What's left of mainstream populism exists on life-support in some attic of the Democratic Party. Even the language of our second Gilded Age is hollowed out. In a society saturated in Christian sanctimony, would anyone today describe "mankind crucified on a cross of gold" as William Jennings Bryan once did, or let loose against "Mammon worship," condemn aristocratic "parasites," or excommunicate "vampire speculators" and the "devilfish" of Wall Street? If nineteenth century evangelical preachers once pronounced anathema on capitalist greed, twenty-first century televangelists deify it. Tempers have cooled, leaving God, like many Americans, with only part-time employment.


The reference to the Haymarket martyrs -- the anarchist labour 'agitators' George Engel, Adolph Fischer, Louis Lingg, Albert Parsons and August Spies -- is apt given that May Day (May 1) is only a few days away. In Australia, as in the United States, May Day was once celebrated by workers; today, May Day is largely ignored -- especially by the labour movement -- while in the United States it's been re-christened as 'Loyalty Day', in an explicit attempt to quash the memories of the Gilded Age's dead rebels. In 2007, George II declared "All citizens can express their loyalty to the United States by flying the flag, participating in our democracy, and learning more about our country's grand story of courage and simple dream of dignity."
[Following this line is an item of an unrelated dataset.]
-0.93}]}, "structures": {"about": "Positions in Å of the reacting groups and the atoms that hold them, with the vacuum along +z. The minima and saddles are r²SCAN+rVV10's.", "the path's start": "Si5 1.93 5.55 17.66; Si14 1.93 3.33 16.89; Si17 0.00 6.65 16.89; Si18 3.85 6.65 16.89; Cl89 1.92 5.55 19.72; Ge91 1.88 3.08 22.55; Cl92 0.23 4.50 22.82; Cl93 3.58 4.44 22.83", "the saddle": "Si5 1.92 5.53 17.87; Si14 1.92 3.35 16.91; Si17 0.02 6.65 16.99; Si18 3.83 6.65 16.99; Cl89 1.92 6.98 19.88; Ge91 1.93 4.69 20.45; Cl92 0.30 4.67 21.88; Cl93 3.56 4.69 21.90", "the path's end": "Si5 1.93 5.55 17.98; Si14 1.93 3.37 16.99; Si17 0.03 6.64 16.99; Si18 3.81 6.64 16.99; Cl89 1.98 7.46 21.59; Ge91 1.93 5.57 20.59; Cl92 0.26 4.66 21.58; Cl93 3.55 4.57 21.58"}, "run_times": ["relaxations with the learned potential PET-MAD and D3(BJ) (90 atoms): 24 s on 8 vCPUs (AMD EPYC).", "search for the step's paths with the learned potential PET-MAD and D3(BJ) (93 atoms): 638 s on 16 vCPUs (AMD EPYC).", "single points of a molecule or a capped cluster in HSE06-D3(BJ), ωB97M-V, r²SCAN+rVV10, in a triple-zeta basis, in PySCF, 5 runs (3 to 17 atoms): 28 to 187 s each on 8 vCPUs (AMD EPYC).", "CCSD(T) of a molecule or a capped cluster in a triple-zeta basis, with MP2 in a quadruple-zeta one, in PySCF, 2 runs (3 to 14 atoms): 25 to 102 s each on 8 vCPUs (AMD EPYC).", "CCSD(T) of a molecule or a capped cluster in a triple-zeta basis, with MP2 in a quadruple-zeta one, in PySCF, 3 runs (17 atoms): 896 to 1,002 s each on 16 vCPUs (AMD EPYC)."]}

Well, with rather obvious exceptions.

In Los Angeles, following last year's debacle/police riot, the 'LAPD prepares for May Day protest': "As some in the mock crowd threw bottles and acted the part of agitators, officers assigned to undercover "extraction units" quickly and quietly isolated the rabble-rousers and hauled them away" (Joel Rubin and Anna Gorman, Los Angeles Times, April 27, 2008).

In boring old Melbourne, this year as in previous years, the 'May Day Committee' have organised a funeral procession for the labour movement, to take place on Sunday, May 4 (noon, Lygon Street, outside Trades Hall). On a positive note, the Committee is no longer comparing anarchists to al-Qaeda, and has even begun to acknowledge the fact that the Haymarket Martyrs were anarchists. (The November 2001 meeting of the Committee passed a resolution, reproduced in its December newsletter, condemning the 9/11 attacks on New York and Washington as "anarchist or individualist"!) Next thing you know, they'll be acknowledging the formation of the Melbourne Anarchist Club on May 1, 1886: the first formal anarchist organisation to be formed in Australia.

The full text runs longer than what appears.